Probing transition states in photodissociation reactions by femtosecond XUV transient absorption


A. R. Attar1*, A. Bhattacherjee1, S. R. Leone1

1Department of Chemistry, University of California, Berkeley and Chemical Sciences Division, Lawrence Berkeley National Laboratory, Berkeley, California 94720, USA

Femtosecond extreme ultraviolet (XUV) pulses produced by high harmonic generation are used to probe photodissociation reactions of methyl iodide and allyl iodide by the real-time evolution of core-to-valence transitions near the iodine N edge. The gaseous alkyl iodide molecules are photoexcited by an ultraviolet (266 nm) pump pulse, accessing repulsive valence-excited states, which dissociate along the C-I bond to form I(2P3/2) or I*(2P1/2) and the corresponding alkyl radical. On a sub-100 fs timescale, during the process of C-I bond breaking, new core-to-valence electronic states appear in the iodine N pre-edge absorption spectra, indicative of transition states, which decay concomitantly with the rise of the characteristic atomic iodine resonances. The transient features observed during dissociation are assigned to repulsive valence-excited transition states that connect with core-electron transitions and represent the evolution of the valence electronic structure during the bond-breaking reactions. The dissociation times are measured by monitoring the rise of sharp atomic iodine resonances.[1] In the case of allyl iodide, the transition state resonances peak after ~50 fs and decay to complete C-I dissociation in the major I* product channel in ~70 fs.

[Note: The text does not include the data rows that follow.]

DFT results

- ordered BaZr0.5Ti0.5O3 [Fm-3m]: DFT (r2SCAN) average volume per atom 13.8 Å³/atom
- Mg2PdAl [F-43m]: revPBE average volume per atom 17.2 Å³/atom
- CuBiAsCl [R3m], at 1 GPa: PET-OMAD-S+D3(BJ) (machine-learned potential) average volume per atom 24.4 Å³/atom
- Mn3IrAl3Sn [P-6m2]: DFT-PBE average volume per atom 14.3 Å³/atom
- RhNi2 [P-3m1]: DFT-PBE average volume per atom 12.2 Å³/atom
- YScGaN3 [Imm2]: DFT (r2SCAN) average volume per atom 12.0 Å³/atom
- KScHf2O6 [Amm2]: DFT (r2SCAN) average volume per atom 13.6 Å³/atom
- ordered Sn0.3125Ge0.0625Si0.625 [P2], (100)-plane biaxial strain: -1%: GFN1-xTB (tight binding) average volume per atom 24.2 Å³/atom
- CoNiGeSi [Pmn2_1]: revPBE average volume per atom 12.9 Å³/atom
- ordered Ba0.5Ca0.5HfO3 [P4/mmm]: LAK average volume per atom 14.2 Å³/atom
- 6H-ZnS [P6_3mc], -3% uniaxial strain parallel to [0001]: Stillinger-Weber (force field) average volume per atom 19.7 Å³/atom; vs experimental value: unstrained ZnS (4-layer polytype, P63mc): volume = 19.81 Å³/atom (diffraction)
- SrPbTi2O6 [Fm-3m]: PET-OMAD-S (machine-learned potential) average volume per atom 11.9 Å³/atom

Simulation summary

(101)-oriented Pt₃Ta surface (Pmmn, No. 59) | r2SCAN | surface energy: 2.40 J/m²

Calculated properties

When Li2SiO3 (Cmc21) is measured, the volume is 9.84 Å³/atom (diffraction).
Task: estimate the r2SCAN result for Li2SiO3 [Cmc21].
Answer: mean atomic volume 9.7 Å3/atom

Task: estimate the r2SCAN result for CrCoLi2F7 [C2/m].
Answer: magnetization M 0.27 μB per atom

| Formula | Space group | System | Functional | Remark | Strain energy [meV atom⁻¹] |
|---|---|---|---|---|---|
| NiAgAl2 | R3m | +3% biaxial strain in the (0001) plane | GGA-PBEsol | doubtful | 15.11 |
Task: estimate the r²SCAN on r²SCAN+rVV10 geometries result for Sc in place of Al paired with a vacancy of N at the 180° domain wall on (10-10) in wurtzite AlN (the zigzag inversion boundary IDB*, charge +1, defect at (0.333, 0.667, 0) and (-0.333, 0.333, 0) of the non-polar parent's cell, one defect per 185 Å² of wall) (remark: not checked against measurements; uncorrected for its images' field, which can attract the wall).
Answer: defect-to-DW binding energy (positive means attraction) 0.333 eV and magnitude of the defect energy difference between the two domains 0.000 eV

At the vdW-DF-C09 level, PbS [P63mc, No. 186] (remark: doubtful: this method may have relaxed the cell to another structure than the given one) shows a calculated HOMO-LUMO gap of 0.000 eV. According to PBEsol, CoCu4 [C2/m, No. 12] has a volume of 11.1 A^3/atom.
Calculated properties

intermetallic Mo4Re (space group No. 12), (001)-plane biaxial strain: -0.5% by GGA-PBEsol → distance from Mo to its farthest first-shell neighbor 2.721 Å, lattice strain Δd/d0 of the (001) planes 0.499 %
intermetallic MoNbAl4 (space group No. 3), at 10 GPa by GGA-PBE → distance from Mo to its farthest first-shell neighbor 3.092 Å, ΔV/V -6.515 %
WMoTe4 (space group Pm), -2% biaxial strain in the (001) plane by PBE+D3(BJ) → distance from Mo to its farthest first-shell neighbor 2.818 Å
W2MoVS8 (space group Pmm2), -2% uniaxial strain along [001] by PBE+D3(BJ) → distance from Mo to its farthest first-shell neighbor 2.388 Å, mean transverse normal strain 0.359 %
TaMoS4 (tantalum molybdenum sulfide) (space group No. 6), (001)-plane biaxial strain: +1.2% by PBE+D3(BJ) → distance from Mo to its farthest first-shell neighbor 2.429 Å, lattice strain Δd/d0 of the (001) planes -0.422 %
WMoO6 (tungsten molybdenum oxide) (space group No. 35), at 6 GPa by GGA-PBE → distance from Mo to its farthest first-shell neighbor 1.790 Å, ΔV/V -4.034 %
TaW3Mo3 (space group Cm), +1% biaxial strain in the (001) plane by GGA-PBE → distance from Mo to its farthest first-shell neighbor 3.265 Å, lattice strain Δd/d0 of the (001) planes -0.823 %
TiMoSi4 (titanium molybdenum silicide) (space group No. 38) by GGA-PBEsol → distance from Mo to its farthest first-shell neighbor 2.904 Å
Mo5CrN6 (space group C2/m), -2% biaxial strain in the (001) plane by GGA-PBEsol → distance from Mo to its farthest first-shell neighbor 2.177 Å, lattice strain Δd/d0 of the (001) planes 1.125 %
MoWS2Se2 (space group No. 8), (100)-plane biaxial strain: -0.5% by PBE+D3(BJ) → distance from Mo to its farthest first-shell neighbor 2.525 Å, lattice strain Δd/d0 of the (100) planes 0.189 %
intermetallic TaMo2 (space group No. 69), (001)-plane biaxial strain: -0.75% by GGA-PBE → distance from Mo to its farthest first-shell neighbor 3.237 Å, lattice strain Δd/d0 of the (001) planes 0.724 %
MoReP2Cl2 (space group Cm), -1.5% biaxial strain in the (100) plane by PBE+D3(BJ) → distance from Mo to its farthest first-shell neighbor 2.488 Å, lattice strain Δd/d0 of the (100) planes 0.987 %
Mo3ReS8 (molybdenum rhenium sulfide) (space group No. 25), (010)-plane biaxial strain: -2% by PBE+D3(BJ) → distance from Mo to its farthest first-shell neighbor 2.424 Å, lattice strain Δd/d0 of the (010) planes 0.895 %
WMo3N4 (tungsten molybdenum nitride) (space group No. 44), -2.4% uniaxial deformation along [001] by LDA → distance from Mo to its farthest first-shell neighbor 2.184 Å, mean transverse normal strain 0.580 %
Cd2SiMoO7 (space group No. 8), -2% uniaxial deformation along [010] by GGA-PBEsol → distance from Mo to its farthest first-shell neighbor 1.830 Å, mean transverse normal strain 0.651 %
intermetallic Mo2RhPt (space group No. 25) by GGA-PBEsol → distance from Mo to its farthest first-shell neighbor 2.785 Å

{"compound": "rhombohedral Ti3N2", "space_group": "R-3c, rhombohedral", "system": "interstitial Cu (Cu(i))", "method": "r²SCAN", "volume that one added Cu atom takes up [Å³]": 15.0, "change of the cell's net moment with one Cu atom added [μB]": 0.00}
{"compound": "tetragonal CuBS2(110) surface", "space_group": "I-42d, tetragonal", "method": "r²SCAN+rVV10", "ionization potential [eV]": 5.6}
{"compound": "tetragonal Ag16Mg7HgGe8O32", "space_group": "I-4, tetragonal", "method": "r²SCAN", "volume [Å³/atom]": 14}
{"compound": "monoclinic MgRuO4", "space_group": "P2/c, monoclinic", "method": "r²SCAN", "volume [Å³/atom]": 11}
{"compound": "orthorhombic TaBeZn(110) surface", "space_group": "Imma, orthorhombic", "method": "r²SCAN", "surface energy [J/m2]": 2.6}
{"compound": "trigonal Cu3Mg(OH)6Cl2", "space_group": "P-3m1, trigonal", "method": "r²SCAN+U+rVV10", "remark": "the magnetic order is undecided", "magnetic moment [μB/atom]": 0.2}
{"compound": "fergusonite-type neodymium orthotantalate", "method": "r²SCAN", "bulk modulus [GPa]": 148}
{"compound": "PtSi2", "space_group": "Pnnm", "method": "r²SCAN", "volume [Å³/atom]": 16}
{"compound": "spinel CdRh2O4(100) surface", "method": "r²SCAN", "ionization potential [eV]": 4.2}
{"compound": "Mn2Pd6Cu", "space_group": "Immm", "method": "r²SCAN", "largest atomic moment [μB]": 4.13, "magnetisation [T]": 0.00, "size of the spin polarisation at Fermi level [%]": 0.00, "lead of parallel spins over the best other order [meV per magnetic atom]": -79}
{"compound": "rhombohedral As2Te2S(0001) surface", "space_group": "R-3m, rhombohedral", "system": "against: water", "method": "HSE06, as a correction to r²SCAN", "ionisation energy by HSE06 [eV]": 5.09, "electron affinity by HSE06 [eV]": 4.04}
{"compound": "monoclinic Cu2CdSnSeS3", "space_group": "Cm, monoclinic", "method": "r²SCAN+rVV10", "shear modulus [GPa]": 24, "Young's modulus [GPa]": 64}
{"compound": "Sr3Cu2Fe2O5Se2", "space_group": "I4/mmm", "method": "r²SCAN", "calculated band gap [eV]": 0.6}
{"compound": "triclinic TiGe4O10", "space_group": "P-1, triclinic", "method": "r²SCAN", "density [g/cm³]": 5.79, "energy above competing phases [meV/atom]": 22, "cohesive energy [eV/atom]": 5.34}
{"compound": "cubic Pt6ZnIn(110) surface", "space_group": "Fm-3m, cubic", "method": "r²SCAN", "work function [eV]": 4.8}
{"compound": "triclinic Cs8K8Pb15PdCl48", "space_group": "P1, triclinic", "method": "r²SCAN+rVV10", "shear modulus [GPa]": 8, "Young's modulus [GPa]": 22}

(a) Differential absorption spectra of allyl iodide near the atomic iodine pre-edge resonances, at 50 and 500 fs following 266 nm excitation. (b) Time-resolved differential absorption lineouts of allyl iodide.

(a) Differential absorption spectra of allyl iodide near the atomic iodine pre-edge resonances, at 50 and 500 fs following 266 nm excitation. (b) Time-resolved differential absorption lineouts of allyl iodide.

References:

[1] A. R. Attar, L. Piticco, and S. R. Leone, J. Chem. Phys. 141, 164308 (2014).